While it may not have slashed its dividend, yet, General Electric shares plunged 8% in the pre-market after the company cut its 2017 profit forecast while its new CEO grapples with one of the deepest slumps in the iconic US manufacturer’s history. The company reported that adjusted earnings this year are expected to be only $1.05 to $1.10 per share, down over 30% from a previous range of $1.60 to $1.70 a share. This is also sharply lower than the sellside consensus of $1.54 a share.
For the current quarter, the industrial conglomerate and maker of jet engines and gas turbines reported adjusted Q3 EPS of 29 cents, nearly 50% below the 50 cent consensus estimate.
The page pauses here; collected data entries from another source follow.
Within LDA, Zr2CN (P4/mmm) (+3% equibiaxial strain in (100)) is found to have a V/N of 12.6 Å3/atom.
Calculated properties

- Pb4SnSe5 (I4/mmm), +3% biaxial strain in the (001) plane: DFT-PBEsol average volume per atom 30 Å³ per atom
- orthorhombic NaTaO3 (Pnma), +2% uniaxial strain along [001]: DFT-PBE total energy per atom referenced to zero strain 2.899 meV per atom, σ (uniaxial, tension positive) 4.138 GPa
- CoAl3 (Pm-3m), +2.4% uniaxial strain along [111]: EAM (force field) total energy per atom referenced to zero strain 3.070 meV per atom, σ (uniaxial, tension positive) 2.773 GPa
- NiAgAl2 (R3m): DFT-PBE a-axis length 2.854 Å, lattice parameter c 25.67 Å, ρ 6.068 g cm⁻³, average nearest-neighbour interatomic distance 2.600 Å, shortest Ni–neighbor distance in the first coordination shell 2.426 Å, maximum first-shell bond length around nickel 2.426 Å
- GeTi2O6 (C222): DFT-r2SCAN (remark: doubtful) average electron effective mass 1.56 m_0
- Pt2Si (P-62m), -1.2% biaxial strain in the (0001) plane: PW91 DOS within ~0.2 eV of EF 0.215 states/eV per atom, total energy per atom referenced to zero strain 2.319 meV per atom, average in-plane stress (σxx + σyy)/2 (tensile > 0) -2.179 GPa
- Au (Im-3m): revPBE average volume per atom 19 Å³ per atom; vs observed: Au (Fm-3m): volume = 16.88 Å³/atom (293 K, diffraction)
- GeInSbS4 (I-4m2): RPBE (remark: doubtful) DOS within ~0.2 eV of EF 0.089 states/eV per atom
- Fe2CoPd3Ni2 (Pmmm): EAM (force field) (remark: without LO-TO splitting) highest Γ-point phonon frequency 259 cm⁻¹
- KCu4As2 (R-3m), -1.5% biaxial strain in the (0001) plane: PW91 average volume per atom 18 Å³ per atom
- Pt3Bi2Se2 (I213), -2% uniaxial strain along [110]: DFT-PBE average volume per atom 23 Å³ per atom
- ordered TiGa0.25Al0.75 (Pmmm), +0.5% biaxial strain in the (010) plane: DFT-PBE a-axis length 2.839 Å, lattice constant b 5.620 Å, lattice parameter c 8.128 Å, ρ 4.381 g cm⁻³, average nearest-neighbour interatomic distance 2.807 Å, shortest Ga–neighbor distance in the first coordination shell 2.810 Å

First-principles data

Calculations on Au₁₂Zn₆Ge (R-3, No. 148) with r2SCAN yield a mean Bader basin volume (Au) of 19.0 Å³, a mean Bader basin volume (Zn) of 11.7 Å³ and a mean Bader basin volume (Ge) of 15.6 Å³.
{"compound": "triclinic Ag₅AlTe₄", "space_group": "P1, no. 1", "method": "r2SCAN+rVV10", "volume [Å³ per atom]": 27}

When GaBPAs (P3m1) (biaxially strained by -1.6% in the (0001) plane) is calculated with DFT (PBEsol), the atomic volume is 16.2 Å^3/atom.
When gallium aluminum antimonide (Ga3AlSb4) (P3m1) is calculated with PBEsol+D3, the atomic volume is 28.3 Å^3/atom.
When HoFe6Co6C6 (R-3m) is calculated with DFT (PBE), the atomic volume is 9.4 Å^3/atom.
We ran PET-OMat-S (machine-learned potential) on SnSi3C2Ge2 (Cm) (biaxially strained by +1% in the (001) plane) and found that its atomic volume is 17.0 Å^3/atom.
When alpha-cristobalite silica (P4_12_12) is calculated with DFT (PBE), the atomic volume is 15.4 Å^3/atom. Measurements on it find a volume of 14.11 Å³/atom (10 K, diffraction).
When the Ag-Cu-Al compound AgCuAl3 (Cm) (ε_[100] = +0.8%, uniaxial) is calculated with DFT (r2SCAN), the atomic volume is 15.2 Å^3/atom.
When sodium bismuth telluride (NaBiTe2) (P4/mmm) is calculated with AM05, the atomic volume is 31.2 Å^3/atom.
When tin zirconium germanide (SnZr3Ge4) (P-43m) is calculated with DFT (PBEsol), the atomic volume is 28.4 Å^3/atom.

{"compound": "amorphous InGaZnO4", "system": "O atom (bonded to 1 In and 2 Ga at 1.86 to 2.16 Å), defect-free, quenched sample 6", "method": "r2SCAN", "remark": "such values missed their lab check; a learned potential made the glass", "¹⁷O NMR quadrupolar coupling parameter C_Q [MHz]": 5.72, "electric field gradient asymmetry parameter": 0.48}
DFT results

- HgTl2PbBr4 in C2/m, (100) plane strained biaxially by -0.5%: DFT (PBEsol) hole effective mass (harmonic mean over directions) 0.436 m_e, strain energy 0.146 meV atom⁻¹, ⟨σ∥⟩ (tension positive) -0.125 GPa
- corundum-type Mg4Ta2O9 in P-3c1, +1.5% (0001) biaxial strain, out-of-plane dimension fixed: r2SCAN meta-GGA (remark: doubtful) hole effective mass (harmonic mean over directions) 2.850 m_e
DFT results

Task: estimate the r²SCAN+U result for Mo10MgAg6O33 in No. 1.
Answer: magnetic moment per atom 0.00 Bohr magnetons per atom

Q: What does r²SCAN give for GaVSi2 in No. 5 (remark: the magnetic order is undecided)?
A: The magnetic moment per atom is 0.04 Bohr magnetons per atom.

Q: What does r²SCAN+rVV10 give for Sn3Sb4 in No. 215?
A: The magnetic moment per atom is 0.00 Bohr magnetons per atom.

Task: estimate the r²SCAN+rVV10 result for AuCuNiSe in No. 63.
Answer: magnetic moment per atom 0.21 Bohr magnetons per atom

Task: estimate the r²SCAN+rVV10 result for Al3SbAs2 in No. 44.
Answer: magnetic moment per atom 0.00 Bohr magnetons per atom

Q: What does r²SCAN+rVV10 give for MoYSbO7 in No. 19?
A: The magnetic moment per atom is 0.00 Bohr magnetons per atom.

Task: estimate the r²SCAN result for Al4Fe3Ge in No. 129.
Answer: magnetic moment per atom 0.00 Bohr magnetons per atom

Q: What does r²SCAN+rVV10 give for Bi3Pd5Sc2 in No. 166?
A: The magnetic moment per atom is 0.00 Bohr magnetons per atom.

Q: What does r²SCAN+rVV10 give for NbGaTe3 in No. 5 (remark: the magnetic order is undecided)?
A: The magnetic moment per atom is 0.00 Bohr magnetons per atom.

Task: estimate the r²SCAN+rVV10 result for Te2S in No. 6.
Answer: magnetic moment per atom 0.00 Bohr magnetons per atom

Task: estimate the r²SCAN result for SnZnAu3Fe3Mo in No. 99 (remark: the magnetic order is undecided).
Answer: magnetic moment per atom 0.91 Bohr magnetons per atom

Task: estimate the r²SCAN result for chalcopyrite-type SnZnP2.
Answer: magnetic moment per atom 0.00 Bohr magnetons per atom

Task: estimate the r²SCAN+rVV10 result for NiTi2Te5 in C2/m (remark: the magnetic order is undecided).
Answer: magnetic moment per atom 0.02 Bohr magnetons per atom

Task: estimate the r²SCAN result for Ir2Ag2O5 in No. 10 (remark: the magnetic order is undecided).
Answer: magnetic moment per atom 0.01 Bohr magnetons per atom

Task: estimate the r²SCAN+rVV10 result for Hg4Pd in No. 229.
Answer: magnetic moment per atom 0.00 Bohr magnetons per atom

Q: What does r²SCAN+U give for Fe2LiRbO4 in No. 4?
A: The magnetic moment per atom is 0.00 Bohr magnetons per atom.

Q: What does r²SCAN+rVV10 give for YbSiBr6 in P-1 (remark: the magnetic order is undecided)?
A: The magnetic moment per atom is 0.05 Bohr magnetons per atom.

Task: estimate the r²SCAN+rVV10 result for CuBaLi3Te3 in No. 25.
Answer: magnetic moment per atom 0.00 Bohr magnetons per atom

As Bloomberg reports, the revision underscores the severity of the challenges facing Chief Executive Officer John Flannery, who took over Jeffrey Immelt’s longtime post in August. With hurdles from poor cash flows to slumping power-generation markets, GE is by far the biggest loser on the Dow Jones Industrial Average this year and has seen a quarter of its market value evaporate.
The cut is the latest step in what is shaping up to be a dramatic repositioning of GE under its new leadership. Flannery this month welcomed a representative of activist investor Trian Fund Management to GE’s board and announced several management changes. He is seeking deep cost cuts and has said he will consider all options, including portfolio changes.
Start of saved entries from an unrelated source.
Compound	Case	Functional	Remark	Result
amorphous SiO2 with 4.1 OH per nm², carrying the product of O-H* + RuCpEt(CO)2 → O-Ru(C5H5)(CO)2* + C2H6	reaction Ru(C5H5)(CO)2* + H2 → RuH(CO)2* + CpH, 1.45 nm² surface unit cell	r2SCAN+rVV10	not checked against measurements; one patch of a glass that a learned potential made; the precursor's own reaction is doubtful; the slab has a lower form	activation barrier from the adsorbed state 1.91 eV; ΔE_TS (vs. separated reactants) 1.81 eV; ΔE_r for non-interacting reactants going to non-interacting products 1.30 eV
Si(111) with a full layer of H, one on each top Si atom	etch step (*Si)3SiH + H2O(g) → (*Si)2SiH(OH) + *SiH (H2O breaking the Si-Si back bond), surface unit cell of 1.15 nm²	rev-vdW-DF2//r2SCAN+rVV10	r2SCAN+rVV10 missed its lab check on barriers	activation energy from the adsorbed state 1.73 eV; apparent activation barrier relative to the separated reactants 1.63 eV; reverse barrier 1.49 eV; overall barrier (largest rise from any state to a later one) 1.73 eV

crystal & system & functional & remark & result \\
\hline
near-interface oxygen vacancy in a-SiO₂/a-InGaZnO₄, structural model 2 & 5.7 Å from interface 1 in a-SiO₂, coordinated by 2 Si & HISS & one site in one model; the same calculation in HSE06 missed its lab check & transition level above valence band of amorphous InGaZnO4 (+2/0) 2.10 eV \\
vacant O site near the boundary between non-crystalline Al₂O₃ and non-crystalline InGaZnO₄ & distance to interface 2 = 5.1 Å, in a-InGaZnO₄, nearest neighbors 2 × In, 2 × Zn & HISS & one site in one model; a metastable level in HSE06; the glass itself may hold the carrier; not converged with the cell's size; the same calculation in HSE06 missed its lab check & transition level above valence band of amorphous InGaZnO4 (+1/0) 2.59 eV \\
oxygen vacancy with incorporated hydrogen near the interface between amorphous HfO₂ and the amorphous InGaZnO₄ beneath it & 1.0 Å from interface 1 on the amorphous InGaZnO₄ side & HSE & one site in one model; one charge is only metastable; the glass itself may hold the carrier; the passivant doesn't stay bonded at the defect; includes a wider rearrangement of the stack; its depth differs with its charge; this method missed its lab check & transition level above valence band of amorphous InGaZnO4 (+3/+1) 3.24 eV \\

Calculated properties

Within PBEsol, CsTlTe (space group #156) is found to have a C13 of 12.80 GPa, a C33 of 16.22 GPa, a C44 of 11.26 GPa, a Voigt-Reuss-Hill Poisson ratio ν_VRH of 0.338, a longitudinal wave velocity of the polycrystalline aggregate of 1.930 km s⁻¹ and a speed of sound (shear waves, polycrystal) of 0.956 km s⁻¹.
Within PBEsol, Nb₂FeGa₃ (space group #194) is found to have a C13 of 119.0 GPa, a C33 of 288.8 GPa, a C44 of 117.0 GPa, a maximum local spin moment of 0.942 μB, a Voigt-Reuss-Hill Poisson ratio ν_VRH of 0.266 and a longitudinal wave velocity of the polycrystalline aggregate of 5.944 km s⁻¹.
Within PBEsol, Sr₄PbS₅ (space group #139) is found to have a C13 of 18.44 GPa, a C33 of 126.2 GPa, a C44 of 22.61 GPa, a Voigt-Reuss-Hill Poisson ratio ν_VRH of 0.248, a longitudinal wave velocity of the polycrystalline aggregate of 4.677 km s⁻¹ and a speed of sound (shear waves, polycrystal) of 2.708 km s⁻¹.
Sr₂MnRh₄Sb₃ (space group #115) was studied in PBEsol (remark: not the ground state), where its C13 equals 98.44 GPa, its C33 equals 160.9 GPa, its C44 equals 44.72 GPa, its maximum local spin moment equals 3.788 μB and its Voigt-Reuss-Hill Poisson ratio ν_VRH equals 0.350.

In addition to GE no longer using a "shadow" private jet for its CEO, not to mention slashing its fleets of private cars and other corporate perks as the WSJ infamously reported yesterday, expect thousands more in layoffs from what was once America's most iconic company, which in turn will follow to more complaints by the Fed about America's growing "qualified labor shortage." And now we wait news on the fate of the company's dividend which wall street expects to be "massively" cut.